First, though, I must address the lead sentence above. It’s a bit jarring, even if the Vegas factor somehow normalizes it. Here’s the logic: A) If your godmother happens to live in Vegas, then B) It is imperative she once had a monkey for a pet. This could even be a law. Beyond that, nothing about planning a last-minute trip is normal. Nothing.
As soon as I knew the exact day I was needed, panic set in. I was going to Sin City, but with less than a week to make travel arrangements. I checked my favorite, flexible, gentle airline. With such short notice, the non-stops were either sold out or a billion dollars each way. Worse, connecting flights were map-wacky. I have learned that if I fly in trapezoids to get somewhere, I invite trouble.
It was time to tap William Shatner on the shoulder and see what he would negotiate. I tried a bunch of travel sites, to be sure. My computer screen became one of those Magic 8 Ball toys from childhood. “Dear Magic 8 Ball, which airline should I take?” One carrier kept floating up on the screen. It offered reasonably priced non-stops.
This wasn’t a discount airline. No, not at all. It was an “ultra-discount” one. I’m a skittish flier to begin with, but I realized I’d likely have to do a personal unthinkable — hop on an unfamiliar carrier with suspiciously low prices.
But before officially throwing the dice, I contacted a bunch of people who might have flown “Duct Tape Airways,” or had at least heard of it.
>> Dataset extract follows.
Calculated properties

We ran r²SCAN+rVV10 on the (11-20) surface of BaHfS3 [P3m1] (8.9 Å film) (remark: doubtful: it includes the strain energy of another functional's geometry) and found that its surface energy per unit area is 0.14 J/m². When the (11-20) surface of Li2IrReO6 [R-3] (5.1 Å film) is calculated with PBE, the surface energy per unit area is 0.87 J/m². When a (100)-oriented Si5C surface [Imm2, #44] (film 7.1 angstroms in thickness) is calculated with PET-OMat-S (machine-learned potential), the surface energy per unit area is 1.33 J/m². We ran PBEsol+D3(BJ) on a (001)-oriented barium hydride surface [Pnma, #62] (film 7.8 angstroms in thickness) (remark: doubtful: it includes the strain energy of another functional's geometry) and found that its surface energy per unit area is 0.72 J/m². When the (0001) surface of TaGe2 [P6222] (6.7 Å film) is calculated with PBE (remark: doubtful: it includes the strain energy of another functional's geometry), the surface energy per unit area is 1.72 J/m². We ran PET-OMat-S (machine-learned potential) on the (001) surface of Fe2Co [Fmmm] (6.0 Å film) and found that its surface energy per unit area is 2.54 J/m². We ran WC on a (010)-oriented titanium monosilicide surface [Cmmm, #65] (film 12.6 angstroms in thickness) (remark: doubtful: it includes the strain energy of another functional's geometry) and found that its surface energy per unit area is 1.39 J/m². We ran PBE+D2 on a (001)-oriented B20 cobalt monosilicide surface (film 8.8 angstroms in thickness) (remark: doubtful: it includes the strain energy of another functional's geometry) and found that its surface energy per unit area is 2.60 J/m². We ran MACE-MPA-0 (machine-learned potential) on the (100) surface of ScIrSi3 [I4mm] (6.1 Å film) and found that its surface energy per unit area is 1.19 J/m². When a (10-10)-oriented wurtzite cadmium telluride surface (film 11.9 angstroms in thickness) is calculated with PBEsol, the surface energy per unit area is 0.24 J/m². In the lab, InAs (F-43m) shows a surface energy of 0.43 J/m² (single crystal, (110) face, indentation). We ran r²SCAN+rVV10 on a (10-10)-oriented wurtzite indium arsenide surface [P63mc, #186] (film 3.7 angstroms in thickness) (remark: doubtful: it includes the strain energy of another functional's geometry) and found that its surface energy per unit area is 0.52 J/m². When the (100) surface of NbNiAl2 [I-4m2] (7.5 Å film) is calculated with PBE (remark: doubtful: it includes the strain energy of another functional's geometry), the surface energy per unit area is 1.83 J/m². We ran PBEsol on the (001) surface of CoNiAl2 [P21] (9.1 Å film) and found that its surface energy per unit area is 2.72 J/m². When a (110)-oriented TiSiGe surface [F222, #22] (film 8.4 angstroms in thickness) is calculated with PBE (remark: doubtful: it includes the strain energy of another functional's geometry), the surface energy per unit area is 1.92 J/m². When a (001)-oriented Hf3CN2 surface [Immm, #71] (film 9.6 angstroms in thickness) is calculated with SevenNet-l3i5 (machine-learned potential), the surface energy per unit area is 1.89 J/m². We ran PBEsol on a (010)-oriented RbBSe3 surface [P21/c, #14] (film 12.3 angstroms in thickness) and found that its surface energy per unit area is 0.12 J/m². When a (10-10)-oriented Pd6GeSi2 surface [P-62m, #189] (film 17.0 angstroms in thickness) is calculated with optB88-vdW (remark: doubtful: it includes the strain energy of another functional's geometry), the surface energy per unit area is 1.61 J/m². When the (010) surface of Cu2SnS3 [Cc] (17.1 Å film) is calculated with PET-OMat-S (machine-learned potential), the surface energy per unit area is 0.40 J/m². We ran r²SCAN on a (100)-oriented In3Al2As2Sb3 surface [Imm2, #44] (film 8.9 angstroms in thickness) (remark: doubtful: it includes the strain energy of another functional's geometry) and found that its surface energy per unit area is 0.53 J/m². We ran PBEsol on a (100)-oriented CrMnB8 surface [C2/m, #12] (film 10.8 angstroms in thickness) (remark: doubtful: it includes the strain energy of another functional's geometry) and found that its surface energy per unit area is 4.13 J/m². We ran PBEsol on the (111) surface of Ca3Sr [Pm-3m] (12.9 Å film) and found that its surface energy per unit area is 0.47 J/m². We ran SevenNet-l3i5 (machine-learned potential) on a (100)-oriented TiNbS4 surface [Cmmm, #65] (film 12.5 angstroms in thickness) and found that its surface energy per unit area is 0.24 J/m². We ran PBEsol on the (11-20) surface of CdSnSeTe [R3m] (6.4 Å film) and found that its surface energy per unit area is 0.28 J/m². When the (100) surface of MnP-type NiSi [Pnma] (7.7 Å film) is calculated with MACE-MPA-0 (machine-learned potential), the surface energy per unit area is 2.03 J/m².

A globe-hopping friend immediately responded to my text with a live call. She instinctively sensed an urgent landline dispatch was in order and put her travel guru husband on the phone. I was deflated to learn the man who flies every airline everywhere had never stepped foot on the one in question.
But. He had talked to people who had tried DTA. He informed me I would, indeed, save money. From what he had heard, I’d get smacked for many extras — even carry-on bags, but I’d still come out way ahead of the game. He even suggested I print my boarding pass at home — not at the airport. Wow. A boarding pass printing charge.
My wheels were spinning. What if I land one of those roller coaster pilots and succumb to motion sickness? (Yes, breakfasters, it has happened.) If a flimsy 5x8 boarding pass costs a 10-er, I calculated an airsick bag with a twist tie seal would shake me down about 29 dollars, or 15 bucks for the budget fold-yourself-bag.
I discussed this particular airline with other friends. Rumors were flying about seats that do not recline and check-in agents who weigh suitcases with mass spectrometers. I had visions of a windowless 1940s military transport plane with metal folding chairs and tattered rope for seat belts.
I was freaking out, but my always logical husband nudged me to seek my inner swashbuckler. He said, “Vegas is weird. May as well travel there weirdly.”
The gamble was on. Time for an adventure! As soon as I got serious on the website, the promise of an escapade arrived on a silver platter: The only nonstop return flight that would work with my schedule boarded at 1:10. Not just any 1:10. No, no, no. We’re talking 1:10 A.M. — the very special 1:10 that occurs 70 minutes after midnight. Viva Las Red Eye!
So how did it all turn out? Who knows? I filed this column just before takeoff. If you’re reading these words today at dawn, my return flight is touching down just about now.
Let’s hope the airline splurged on brake fluid.